The work in Figure and Bowl is the result of a collaboration between my friend John Feitelson and myself. John is normally allied to business and profit, but a weakness for and keenness in art led him to undertake this project with me. I am prone to toiling alone, but have found unexpected avenues, both formal and material, through this relationship. Words are wrought just as happily as steel is wrought. Like steel, words are heavy, and need many hands to move and shape. These words were sketched by me, the artist, carved by my colleague Jennifer Wilson, and filed by my partner Jacqueline Gothe and daughter Agatha Gothe-Snape. Figures too, can stretch themselves and connect in unexpected and surprising ways.

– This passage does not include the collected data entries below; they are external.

Simulation summary

With GGA-PBEsol, we obtain for a (001)-oriented CuMo$_5$Nb$_6$ surface (Immm, orthorhombic) (13.5 Å thick film) a DOS within ~0.2 eV of E$_F$ of 0.867 states/eV per atom.
Calculations on Au$_{\mathrm{Ir}}$ (site 1 of 2) in IrTa (Pmma, orthorhombic) (1 out of 12) with HSE yield an energy of substitution of 1.59 eV.
Calculations on Ni$_{\mathrm{Zn}}$ (next to 4 Al and 8 Zn) in AlZn$_3$ (P4/mmm, tetragonal) (1 out of 24) with GGA-PBEsol (remark: doubtful) yield an energy of substitution of -0.90 eV.
With r²SCAN, we obtain for V$_{\mathrm{Fr}}^{×}$ in Na$_2$FrP (Pmmn, orthorhombic) (32-atom supercell) an average outward movement of the atoms coordinating the defect site of -0.065 angstrom and a largest host-atom relaxation distance of 0.192 angstrom.
Calculations on Cl substituting for F in LiBiF4 (I41/a) (1 in 16) with HSE yield a cell parameter a of 5.372 angstrom, a c-axis lattice parameter of 11.39 angstrom, an average distance from the dopant site to its nearest neighbor of 2.447 angstrom and a relative change in volume per atom of 4.461 %.
With r²SCAN, we obtain for a (110)-oriented AuLaBa$_2$ surface (P4mm, tetragonal) (5.5 Å thick film) a DOS within ~0.2 eV of E$_F$ of 1.386 states/eV per atom.
Calculations on a (101)-oriented PdCoTi$_4$ surface (P4/mmm, tetragonal) (11.4 Å thick film) with r²SCAN yield an E$_{surf}$ of 2.29 J/m².
With optB88-vdW, we obtain for a neutral Pd vacancy (next to 4 Ga, 2 Mg and 6 Pd) in MgPd5Ga2 (I4/mmm) (32-atom cell, from the pure elements) (remark: doubtful: it includes the strain energy of another functional's geometry) an energy of formation of 1.30 eV.
Calculations on the (10-10) surface of Sr2Au3Ga6 (P-62m) (6.8 Å film) with r2SCAN+rVV10 yield a vacuum work function of 3.41 eV.
With HISS, we obtain for a film, in (100) orientation, of PtCo$_2$Rh (approx. thickness 7 Å, Al instead of the outermost Co) a DOS within ~0.2 eV of E$_F$ of 0.357 states/eV per atom, a spin polarization near E$_F$ of -8.13 % and a highest spin magnetic moment among all atomic sites of 2.105 Bohr magnetons.
Calculations on BaScAgS2Se (Cmcm) with r2SCAN+rVV10 yield a harmonic mean of the directional hole effective masses of 0.569 m_0.
With HSE12s, we obtain for trirutile V$_2$WO$_6$ (remark: doubtful) a theoretical energy gap of 2.23 eV.
Calculations on S$_{\mathrm{Sb}}$ (site 2 of 2) in ordered LaP$_{0.25}$As$_{0.25}$Sb$_{0.5}$ (P2/m, monoclinic) (1 out of 8) with r2SCAN+D3(BJ)+SOC yield a DOS within ~0.4 eV of E$_F$ of 0.150 states/eV per atom.
With evGW0@r2SCAN, we obtain for ZrTiFe2Ir2Al2 (P-4m2) a theoretical widest gap in the density of states around E$_F$ of 0.900 eV and a theoretical E$_{LUMO}$ − E$_{HOMO}$ of 0.900 eV.
With optPBE-vdW, we obtain for a (100)-oriented Zn$_4$RuLa$_2$ surface (P4/nmm, tetragonal) (3.5 Å thick film) a vacuum work function of 3.94 eV.
Calculations on AlMg$_3$Pd$_4$ (Im-3m, cubic) with r²SCAN yield a K$_0$ of 122 GPa.
With rev-vdW-DF2, we obtain for CuGeAsTe (R3m, rhombohedral) a DOS within ~0.4 eV of E$_F$ of 0.304 states/eV per atom.
With r²SCAN, we obtain for a (100)-oriented WTa$_5$C$_6$ surface (C2/m, monoclinic) (14.1 Å thick film) a vacuum work function of 4.08 eV.
With r²SCAN, we obtain for In$_3$PtIr$_2$Mg$_3$ (P-62m, hexagonal) a cell parameter a of 7.600 angstrom, a c-axis lattice parameter of 3.182 angstrom, a crystallographic density D$_x$ of 10.40 g/cm3, a mean NN distance of 2.742 angstrom and a shortest interatomic distance of 2.648 angstrom.
Calculations on As$_{\mathrm{S}}$ (site 4 of 6) in ordered SnS$_{1.5}$Se$_{0.5}$ (P3m1, trigonal) (1 out of 18) with r2SCAN+D3(BJ) yield a cell parameter a of 3.726 angstrom, a c-axis lattice parameter of 23.78 angstrom, a ⟨d⟩ from the doped site to its 3 NNs of 2.660 angstrom and a relative change in volume per atom of 0.096 %.
With r²SCAN, we obtain for a (100)-oriented AlVO$_3$ surface (P2$_1$/m, monoclinic) (9.8 Å thick film) (remark: not the ground state) a magnetic moment per atom of 0.40 Bohr magnetons per atom.
Calculations on a (11-20)-oriented NiFe$_2$Mn surface (P-6m2, hexagonal) (3.7 Å thick film) with HSE yield a magnetic moment per atom of 2.72 Bohr magnetons per atom.
With r²SCAN, we obtain for Cu substituting for Ga in Mg2Zn3Ga4 (Fmmm) (1 in 16) a DOS within ~0.4 eV of E$_F$ of 0.307 states/eV per atom.
With r²SCAN, we obtain for a film, in (100) orientation, of In$_2$Pd$_7$Ba$_3$ (approximately 14 Å thick, indexed in the unit cell of the ordered structure) a theoretical energy gap of 0.00 eV.
Calculations on a (110)-oriented SnPb$_3$Se$_3$Te surface (P4mm, tetragonal) (15.7 Å thick film) with HISS yield a theoretical energy gap of 0.54 eV.
Calculations on In$_{\mathrm{Pb}}$ in Sn$_2$CdPbSe$_4$ (P-1, triclinic) (1 out of 4) with HSE yield a theoretical widest gap in the density of states around E$_F$ of 0.234 eV and a theoretical E$_{LUMO}$ − E$_{HOMO}$ of 0.000 eV.
Calculations on a nanosheet of CdAt$_2$ (P-3m1, trigonal) (2 ML) with r2SCAN+D3(BJ) yield an ionization energy of 6.00 eV.
Calculations on Re$_{\mathrm{Nb}}$ in beta-W-type InNb$_3$ (1 out of 24) with HSE (remark: doubtful: it includes the strain energy of another functional's geometry) yield an energy of substitution of 0.01 eV.
With EAM (force field), we obtain for a (100)-oriented Ag$_2$Pd$_5$Zr surface (I4/mmm, tetragonal) (10.1 Å thick film) an E$_{surf}$ of 1.48 J/m².
With HSE12s, we obtain for the (110) surface of MnFe3Ni2 (P4mm) (4.0 Å film) a vacuum work function of 4.26 eV.
With r²SCAN, we obtain for Sc4OsCl4 (C2/c) a heat of formation of -1.71 eV/atom.
Calculations on a neutral Co vacancy (site 2 of 2) in Co4PtNi3 (Pmma) (32-atom cell) with N12 yield a DOS within ~0.4 eV of E$_F$ of 1.236 states/eV per atom, a spin polarization near E$_F$ of -69.90 %, a total spin moment per cell of 33.82 Bohr magnetons and a highest spin magnetic moment among all atomic sites of 1.723 Bohr magnetons.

The works in Figure and Bowl are derived from four drawings. The first drawing is open. The fewer figures, the more open the space is between the figures. Each figure has more sway in the play of movement. The second drawing is woven. There are more figures here and each figure still plays a discernible role. Here however, the individual figures become part of a chorus. The third drawing is dense. The figures are herded into a swarm and their human form is disguised by an overriding dominant rhythm. In greater numbers the animal nature of the human is revealed. The fourth drawing is very dense. While the figures remain individually created in the context of the whole their role is relatively microscopic. The figures have been absorbed by the sense of an emerging sphere.

In fact, the drawings – open, woven, dense and very dense­ - in and of themselves are a conceit, for they were only ever drawn in order to be transformed into metal bowls. It is in this metamorphosis that they are tested – the touch of the hand in the drawing is pitched against the resistance of the material – metal. The cutting and pressing of the metal into bowls serves as an initiation for the drawing to test its mettle, to make it real, to make it tough. Once the drawing is embodied as bowl, the sculpture is complete.

In each bowl the figures spread in all directions at once. The figures do not oblige the demands of gravity or good sense. They make the sense their nature demands of them. Notions of up and down and sideways are suspended. Whether in singles, couples or groups, the figures shape the space they occupy. Each figure here is unique. No figure breaks the rhythm of the whole but plays its part to build a network that is both bound and unbound. The uniqueness of each figure never breaks the common cause. The figures have in common a state of surrender to the connectedness of humanity.

Yet there is a second side to this story. The drawings, by their nature, comprise two parts. A positive, which we see materialize in bowl form, and a negative. These negative parts have been reconfigured in four included works. In Bowl 11 parts of figures appear as space, not steel. They overlap against continents, oceans, moving tectonic plates. All is not as Dionysian as it may have first appeared. The Fall rises on its own accord and catches the spirit of the times. Polar Bowl maps the shaky moving crust of the earth and its melting ice caps. No figures abound in Bowl 15, which instead draws atmospheres (Lows, Highs, off- shore currents).

Upon the floor lies the final manifestation of the drawings – a woven silk and wool rug, descended not from Sydney, but Nepal. Here, the invitation to lie with and amongst the figures is implicit, reminding us that we too, are always already connected.